▶ **Problem details**
Stop after the line containing "- Tl4CdI6 (P4/mnc): unit"; retype every line of the data before it exactly, starting from the first.

Collected data entries
'''

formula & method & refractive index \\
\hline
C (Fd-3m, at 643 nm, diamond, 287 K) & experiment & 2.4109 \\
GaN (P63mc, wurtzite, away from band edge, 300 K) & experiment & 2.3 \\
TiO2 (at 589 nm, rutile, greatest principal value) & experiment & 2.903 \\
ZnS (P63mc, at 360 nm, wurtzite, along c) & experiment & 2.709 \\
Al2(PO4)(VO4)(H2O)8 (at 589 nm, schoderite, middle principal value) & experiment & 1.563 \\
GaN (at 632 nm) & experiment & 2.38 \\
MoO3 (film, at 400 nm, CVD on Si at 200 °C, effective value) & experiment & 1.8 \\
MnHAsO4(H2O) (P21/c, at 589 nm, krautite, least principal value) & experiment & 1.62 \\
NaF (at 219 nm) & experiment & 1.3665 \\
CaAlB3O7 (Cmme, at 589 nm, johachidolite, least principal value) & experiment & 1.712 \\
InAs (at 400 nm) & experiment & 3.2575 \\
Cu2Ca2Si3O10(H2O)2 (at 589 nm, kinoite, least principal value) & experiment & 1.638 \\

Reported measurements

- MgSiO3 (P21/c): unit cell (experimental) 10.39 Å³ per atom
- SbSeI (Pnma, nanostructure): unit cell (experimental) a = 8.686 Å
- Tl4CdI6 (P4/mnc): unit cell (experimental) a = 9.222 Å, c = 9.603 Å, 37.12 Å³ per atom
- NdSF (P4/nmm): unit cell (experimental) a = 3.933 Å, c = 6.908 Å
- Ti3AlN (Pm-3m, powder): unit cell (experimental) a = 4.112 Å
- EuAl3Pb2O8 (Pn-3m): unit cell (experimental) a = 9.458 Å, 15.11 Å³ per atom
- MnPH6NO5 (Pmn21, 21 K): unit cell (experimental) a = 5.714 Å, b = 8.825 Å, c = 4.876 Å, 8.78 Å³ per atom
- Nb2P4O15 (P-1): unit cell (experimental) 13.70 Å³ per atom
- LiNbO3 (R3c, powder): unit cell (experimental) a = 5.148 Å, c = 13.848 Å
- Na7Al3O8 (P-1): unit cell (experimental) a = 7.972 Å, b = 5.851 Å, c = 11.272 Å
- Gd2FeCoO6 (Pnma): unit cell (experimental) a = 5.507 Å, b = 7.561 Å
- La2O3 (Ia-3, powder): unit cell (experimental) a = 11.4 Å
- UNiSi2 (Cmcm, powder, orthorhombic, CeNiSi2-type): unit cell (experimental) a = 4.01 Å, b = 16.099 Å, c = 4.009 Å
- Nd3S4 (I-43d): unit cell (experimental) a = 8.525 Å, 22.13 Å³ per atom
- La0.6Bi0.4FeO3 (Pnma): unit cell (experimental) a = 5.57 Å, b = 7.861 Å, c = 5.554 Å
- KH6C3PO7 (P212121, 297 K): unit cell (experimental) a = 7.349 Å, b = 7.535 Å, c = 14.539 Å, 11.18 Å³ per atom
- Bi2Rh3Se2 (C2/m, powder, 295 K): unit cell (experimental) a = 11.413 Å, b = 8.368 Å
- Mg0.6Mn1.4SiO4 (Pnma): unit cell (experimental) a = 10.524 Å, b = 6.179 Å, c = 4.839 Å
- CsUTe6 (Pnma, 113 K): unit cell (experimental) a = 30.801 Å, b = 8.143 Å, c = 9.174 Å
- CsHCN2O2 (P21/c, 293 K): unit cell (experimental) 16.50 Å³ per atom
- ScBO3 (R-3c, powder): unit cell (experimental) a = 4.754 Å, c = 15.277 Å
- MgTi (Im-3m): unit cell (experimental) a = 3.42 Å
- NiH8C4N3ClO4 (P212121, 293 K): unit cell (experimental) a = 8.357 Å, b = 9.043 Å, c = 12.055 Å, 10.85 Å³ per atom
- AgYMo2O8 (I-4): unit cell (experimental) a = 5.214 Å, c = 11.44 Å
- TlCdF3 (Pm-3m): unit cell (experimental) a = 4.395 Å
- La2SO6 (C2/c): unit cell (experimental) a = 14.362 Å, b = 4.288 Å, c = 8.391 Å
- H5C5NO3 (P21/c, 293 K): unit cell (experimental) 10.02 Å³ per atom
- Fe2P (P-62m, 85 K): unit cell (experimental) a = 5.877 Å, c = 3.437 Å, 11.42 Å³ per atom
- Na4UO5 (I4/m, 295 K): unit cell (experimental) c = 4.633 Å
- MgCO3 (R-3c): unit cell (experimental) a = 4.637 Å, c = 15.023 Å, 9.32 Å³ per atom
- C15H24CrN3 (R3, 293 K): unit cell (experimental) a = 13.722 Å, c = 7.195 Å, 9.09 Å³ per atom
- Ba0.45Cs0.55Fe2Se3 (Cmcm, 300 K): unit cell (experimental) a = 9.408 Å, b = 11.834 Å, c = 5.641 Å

'''

▶ **Solution**
formula & method & refractive index \\
\hline
C (Fd-3m, at 643 nm, diamond, 287 K) & experiment & 2.4109 \\
GaN (P63mc, wurtzite, away from band edge, 300 K) & experiment & 2.3 \\
TiO2 (at 589 nm, rutile, greatest principal value) & experiment & 2.903 \\
ZnS (P63mc, at 360 nm, wurtzite, along c) & experiment & 2.709 \\
Al2(PO4)(VO4)(H2O)8 (at 589 nm, schoderite, middle principal value) & experiment & 1.563 \\
GaN (at 632 nm) & experiment & 2.38 \\
MoO3 (film, at 400 nm, CVD on Si at 200 °C, effective value) & experiment & 1.8 \\
MnHAsO4(H2O) (P21/c, at 589 nm, krautite, least principal value) & experiment & 1.62 \\
NaF (at 219 nm) & experiment & 1.3665 \\
CaAlB3O7 (Cmme, at 589 nm, johachidolite, least principal value) & experiment & 1.712 \\
InAs (at 400 nm) & experiment & 3.2575 \\
Cu2Ca2Si3O10(H2O)2 (at 589 nm, kinoite, least principal value) & experiment & 1.638 \\

Reported measurements

- MgSiO3 (P21/c): unit cell (experimental) 10.39 Å³ per atom
- SbSeI (Pnma, nanostructure): unit cell (experimental) a = 8.686 Å
- Tl4CdI6 (P4/mnc): unit cell (experimental) a = 9.222 Å, c = 9.603 Å, 37.12 Å³ per atom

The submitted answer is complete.